- The US Dollar has a volatile start of the week, though it is on the back foot early on Monday.
- Talk of the town is the surprise gain of the left coalition in France.
- The US Dollar index hovers around 105.00, testing a vital level of support.
The US Dollar (USD) whipsaws on Monday with a lot of technical gap-fills after market openings were very choppy on the outcome of the second round of elections in France. In a surprise move, the left-wing coalition New Popular Front of Jean-Luc Mélenchon won and claimed victory, while the current ruling French President Emmanuel Macron’s centrist Ensemble alliance came in second. This is a surprise blow to the far-right National Rally of Marine Le Pen, who had a landslide victory in the first election round last week. With no one holding an absolute majority and political agendas being very dispersed and barely having any common ground, a hung parliament or a minority government seems to be the only possible outcome for now. Still, the far-right movement appears to be halted.
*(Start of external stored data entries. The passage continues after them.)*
## Rb2TeCl6 (relative to 125I(Cu) source, for Te, 78 to 80 K)
Measured results
isomer shift: 1.9 mm/s

## Fe6(OH)12CO3(H2O)3 (carbonate green rust, Fe(II) doublet D2, relative to alpha-Fe at room temperature, for Fe, 298 K)
Measured results
isomer shift: 0.9 mm/s

## Eu2(SO4)3(H2O)8 (powder, vs EuF3, for Eu, 298 K)
Measured results
isomer shift: 0.22 mm/s

## Fe0.26TaS2 (relative to Fe metal, for Fe, 300 K)
Measured results
isomer shift: 0.82 mm/s

## FeAs2 (loellingite, relative to stainless steel, for Fe, 293 K)
Measured results
isomer shift: 0.39 mm/s

## Fe2O3 (maghemite (γ), relative to iron metal, for Fe, 297 K)
Measured results
isomer shift: 0.32 mm/s

## SnICl (against alpha-Sn, for Sn, 80 K)
Measured results
isomer shift: 1.7 mm/s

## YbAl3 (against TmAl2, 170Yb, for Yb, 4.2 K)
Measured results
isomer shift: 0.034 mm/s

{"formula": "Li3CrH12C6O18 (P-1, 296 K)", "source": "experimental", "unit cell": "10.1 Å³ per atom"}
{"formula": "PbTiO3 (for longitudinal-wave transducer element)", "source": "measured", "static permittivity": 126}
BaZnGeSe₄
Band gap: 2.46 eV

Ga₂SeTe₂
Band gap: 1.27 eV

ZnCu1.6Ag0.4SnSe4
Band gap: 0.95 eV

Ga0.90In0.10Se
Band gap: 1.92 eV

Ga₄SnSe₇
Band gap: 2.55 eV

K₃AgSn₃Se₈
Band gap: 1.8 eV

rhenium selenide sulfide
Band gap: 1.39 eV

CsCdSmSe₃
Band gap: 2.47 eV

CsNi₂Se₂
Band gap: 0 eV

CuGaSSe
Band gap: 2.08 eV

Reported measurements

Experiment gives MnO (1s, for O) a core-level binding energy of 531 eV.

Experiment gives Al2O3 (film, 2p, 0.8 nm interlayer in HfO2 gate stack on Si, shifted by interface dipole and band bending, for Al) a core-level binding energy of 75.45 eV.

Experiments find that SiO2 (amorphous, 2p, for Si) has a core-level binding energy of 103.7 eV.

Experiments find that Al2SiO5 (kyanite, 2p, referenced to C 1s at 285.0 eV, for Al) has a core-level binding energy of 74.9 eV.

Experiment gives Tc (3d3/2, for Tc) a core-level binding energy of 257.6 eV.

Experiments find that Sb (3d3/2, for Sb) has a core-level binding energy of 537.5 eV.

Experiment gives Tm (4d, for Tm) a core-level binding energy of 180 eV.

Experiments find that Si ((001) face, 7.5e+14 carriers per cm³, 2p3/2, p-type, under thermal SiO2, includes surface band bending, for Si) has a core-level binding energy of 99.34 eV.

Experiments find that Ag2SO4 (3d5/2, for Ag) has a core-level binding energy of 368.3 eV.

Experiments find that Gd (4p1/2, for Gd) has a core-level binding energy of 286 eV.

Experiments find that LaMnO3.15 (powder, perovskite, 1s, lowest-energy component, C 1s at 284.8 eV, for O, 298 K) has a core-level binding energy of 529.3 eV.

Experiment gives MnO (O 1s, average of database entries, for O) a core-level binding energy of 529.8 eV.

Experiment gives Na2SeS4O6 (Se 3d (3/2, 5/2 unresolved), for Se) a core-level binding energy of 56.1 eV.

Experiment gives U (5d3/2, for U) a core-level binding energy of 102.7 eV.

Experiment gives Bi2Ti2O7 (Fd-3m, powder, pyrochlore, 4f5/2, C 1s at 284.68 eV, for Bi) a core-level binding energy of 164.58 eV.

Experiments find that ZrO2 (3d5/2, for Zr) has a core-level binding energy of 182 eV.

Experiments find that Fe2O3 (Fe 2p3/2, for Fe) has a core-level binding energy of 711 eV.

Experiment gives TiAl ((111) face, Al 2p or 2p3/2 (not specified), metallic component, oxidised at 923 K, for Al) a core-level binding energy of 72.2 eV.

Experiments find that Cs (3p3/2, for Cs) has a core-level binding energy of 998 eV.

Experiment gives MgO (O 1s, for O) a core-level binding energy of 529.5 eV.

Experiments find that Zr0.82Y0.18O1.91 (film, cubic, 3d5/2, Y2O3-stabilised ZrO2, fired at 1000 C, for Zr) has a core-level binding energy of 182.2 eV.

Experiment gives B2O3 (film, B 1s, relative to Fermi level, for B) a core-level binding energy of 193 eV.

Experiment gives KPF6 (3p, charging-corrected, relative to vacuum, for K) a core-level binding energy of 22.9 eV.

Experiments find that V (2p3/2, relative to Fermi level, for V) has a core-level binding energy of 512.1 eV.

Niobium stannide is metallic, so its band gap is 0 eV.

Nb0.6Ir0.4 is a metal (E_g = 0 eV).

The valence and conduction bands of bismuth titanium niobate (Bi₃TiNbO₉) are separated by 3.1 eV.

For Nb₃Be, the band gap is zero.

Nb₄AlC₃ is metallic, so its band gap is 0 eV.

It takes around 4.8 eV to lift an electron across the band gap of scandium orthoniobate.

Triniobium octabromide is a narrow-gap material. Its band gap is 0.37 eV.

CuNbO₃ (monoclinic) is known to have a band gap of 2.0 eV.

NbS₃ (P21/m) has a 0.38 eV band gap.

Niobium germanium carbide has a band gap of 0 eV. It is a metal.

Measured properties

formula, source, density [g/cm³]
MgSiO3 (monoclinic), experimental, 3.2
Zn (initial density of shock-wave samples), experimental, 7.1
Si3N4 (β), experimental, 3.2
"CaWO4 (I41/a, scheelite, approximate)", experimental, 6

Experimental results

compound	Curie-Weiss temperature (experimental) [K]
Li0.05Mn0.95Se (Fm-3m, NaCl type, fitted only up to 300 K)	-53
PrAg2In (Fm-3m, L2_1 (Heusler))	-16
YbP	-11
Er (P63/mmc, hcp, polycrystal or directional average)	42
NiSiF6(H2O)6 (in the basal plane)	0.085
Fe0.10TaSe2 (2H, along c)	2.3
CuVO3 (CuVO3 I, triclinic distorted ilmenite)	-41
CoF2	-50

C26H16
Band gap: 1.4 eV

C4H4N6O5
Band gap: 2.45 eV

Ba1.764H2.529I
Band gap: 3.1 eV

Ca5Sb2(NH)2
Band gap: 1.88 eV

CH4N2O
Band gap: 6.18 eV

NH4Zn2BO3Cl2
Band gap: 6.53 eV

KH2PO4
Band gap: 7.0 eV

C16H22Cl6F2N2Sn
Band gap: 4.24 eV

Ba1.724H2.447Cl
Band gap: 3.1 eV

AlH3
Band gap: 3.72 eV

By experiment, one obtains for Nb2AsC (along c) a linear thermal expansion coefficient of 11 10⁻⁶/K. By experiment, one obtains for SrAl0.5Ta0.5O3 (cubic perovskite, 300 K) a linear thermal expansion coefficient of 9.7 10⁻⁶/K. Measurements on PuO2 (1273 K) yield a linear thermal expansion coefficient of 13 10⁻⁶/K. Measurements on ZrC (293 to 1573 K) yield a linear thermal expansion coefficient of 7.2 10⁻⁶/K. Measurements on BeO (ceramic, ceramic of 2.80 g/cm3, 298 to 973 K) yield a linear thermal expansion coefficient of 8.4 10⁻⁶/K. By experiment, one obtains for BN (ceramic, hexagonal, approximate) a linear thermal expansion coefficient of 2 10⁻⁶/K. Measurements on U (orthorhombic, along b, 400 K) yield a linear thermal expansion coefficient of -1 10⁻⁶/K. Measurements on MgO (mean over a temperature range) yield a linear thermal expansion coefficient of 14 10⁻⁶/K.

{"formula": "PbZr0.45Ti0.55O3 (ceramic)", "source": "measured", "density [g/cm³]": 7.6}
{"formula": "W (given as specific gravity)", "source": "measured", "density [g/cm³]": 19.1}
{"formula": "Rb3B3O4(OH)4(H2O)2 (Pna21, calculated from X-ray cell)", "source": "measured", "density [g/cm³]": 2.97}
{"formula": "SiO2 (high tridymite (hexagonal), high-temperature phase, stable 870-1470 C)", "source": "measured", "density [g/cm³]": 2.228}
{"formula": "Cr (cubic)", "source": "measured", "density [g/cm³]": 7.1}
{"formula": "Tb3Ga5O12 (garnet)", "source": "measured", "density [g/cm³]": 7.13}
{"formula": "Mg2Si2O6 (enstatite (orthorhombic))", "source": "measured", "density [g/cm³]": 3.21}
{"formula": "Cr3C2 (Pnma, D5_10, calculated from X-ray cell)", "source": "measured", "density [g/cm³]": 6.659}
{"formula": "Ti2AlN (H phase, from X-ray lattice parameters)", "source": "measured", "density [g/cm³]": 4.3}
{"formula": "HgCl2 (298 K)", "source": "measured", "density [g/cm³]": 5.4}
{"formula": "AlPO4 (berlinite)", "source": "measured", "density [g/cm³]": 2.57}
{"formula": "Cu5FeS4 (metastable bornite, cubic, natural mineral, 298 K)", "source": "measured", "density [g/cm³]": 5.09}
{"formula": "Co", "source": "measured", "density [g/cm³]": 8.74}
{"formula": "ZrSiO4 (metamict zircon, low zircon, heavily radiation-damaged)", "source": "measured", "density [g/cm³]": 3.95}
{"formula": "Ce2(SO4)3(H2O)5 (monoclinic)", "source": "measured", "density [g/cm³]": 3.202}
{"formula": "Na2CO3(H2O)10 (natron)", "source": "measured", "density [g/cm³]": 1.5}
{"formula": "PbU4O13(H2O)4 (fourmarierite)", "source": "measured", "density [g/cm³]": 5.74}
{"formula": "Mn(NH4)2(SO4)2(H2O)6 (298 K)", "source": "measured", "density [g/cm³]": 1.83}
{"formula": "CaSO4 (powder, specific gravity of commercial filler)", "source": "measured", "density [g/cm³]": 2.96}
{"formula": "AgNO3 (298 K)", "source": "measured", "density [g/cm³]": 4.4}
{"formula": "Ta (casting)", "source": "measured", "density [g/cm³]": 16.6}
{"formula": "ZnS (F-43m, sphalerite, at STP)", "source": "measured", "density [g/cm³]": 4.088}
{"formula": "Mg3Al2(SiO4)3 (Ia-3d, pyrope, synthetic)", "source": "measured", "density [g/cm³]": 3.56}
{"formula": "BeI2 (printed as specific gravity)", "source": "measured", "density [g/cm³]": 4.33}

On Monday, all eyes will be on the bond market and the spreads between France and Germany. On the US economic front, it is a very calm start to the week. US Federal Reserve (Fed) Chairman Jerome Powell is heading to Capitol Hill on Tuesday and Wednesday for its semi-annual testimony on the economic outlook and recent monetary policy actions before the Joint Economic Committee. That is just ahead of the US Consumer Price Index (CPI) data for June, which is scheduled for Thursday.
Daily digest market movers: US session not having it
- Hungarian Minister-President Viktor Orban, who is currently at the helm for a six-month rotating term as President of the European Union, has made another suprise visit. This time he caught up with Chinese President Xi Jin Ping, after earlier last week Orban paid a visit to Ukrainian President Volodymyr Zelensky and Russian President Vladimir Putin. Orban is expected to head to the United States next.
- As mentioned above, a hung parliament looks likely in France, still the far-right movement appears to be halted. This translates into a drop in yield spreads between France and Germany. Last week, the spread between the two 10-year sovereign bond yields rose towards 81 basis points when Marine Le Pen’s far-right party was in the lead. The gap now narrows to 65 basis points, with, on average, the spread being around 50 basis points in normal conditions.
- Markets are applauding the stalemate situation because the far left party has no majority to pass its extensive and excessive spending agenda. Actually, not any party will be able to push through any sort of reform until the next elections, which will be the Presidential ones, on April 11, 2027.
- Over the weekend, more democratic key people in the US came out to ask President Joe Biden to resign and pave the way for someone else.
- At 15:30 GMT, the US Treasury Department will auction a 3-month and a 6-month bill.
- The US Consumer Credit Change for May is expected to rise to $8.65 billion from $6.4 billion.
- Quite the turnaround in equities with both European and US equities turning green ahead of the US opening bell.
- The CME Fedwatch Tool is broadly backing a rate cut in September despite recent comments from Fed officials. The odds now stand at 69% for a 25-basis-point cut. A rate pause stands at a 26.1% chance, while a 50-basis-point rate cut has a slim 4.8% possibility.
- The US 10-year benchmark rate trades at 4.27%, and turns volatile after hitting 4.31% earlier just ahead of the US session.
US Dollar Index Technical Analysis: It gets hot
The US Dollar Index (DXY) fell out of bed on Monday in early trading, with markets scrambling to look for direction on the back of the French election outcome in the second round. Expect this news to get digested by the US markets as no changes are taking place in France on the international forum, with no additional spending packages or reforms to be pushed through with a non-majority government. All eyes will be on the bond markets because the declines in European yields are also spilling over into US bonds, where a further decline could drive the DXY lower.
On the upside, the 55-day Simple Moving Average (SMA) at 105.18 has now turned into resistance after an early test during the Asian session received a firm rejection and pushed the DXY further down again to test the 105.00 level. Should that 55-day SMA be reclaimed again, 105.53 and 105.89 are the next nearby pivotal levels. In case Fed Chairman Powell delivers some hawkish comments before Congress later this week or the US CPI print points to a pickup in inflation again, the red descending trend line in the chart around 106.23 and April’s peak at 106.52 could come into play.
On the downside, the risk of a nosedive move is increasing, with double support at 104.77, the confluence of the 100-day SMA and the green ascending trend line from December 2023. Should that double layer give way, the 200-day SMA at 104.43 is the gatekeeper that should catch the DXY and avoid further declines. Further down, the correction could head to 104.00 as an initial stage.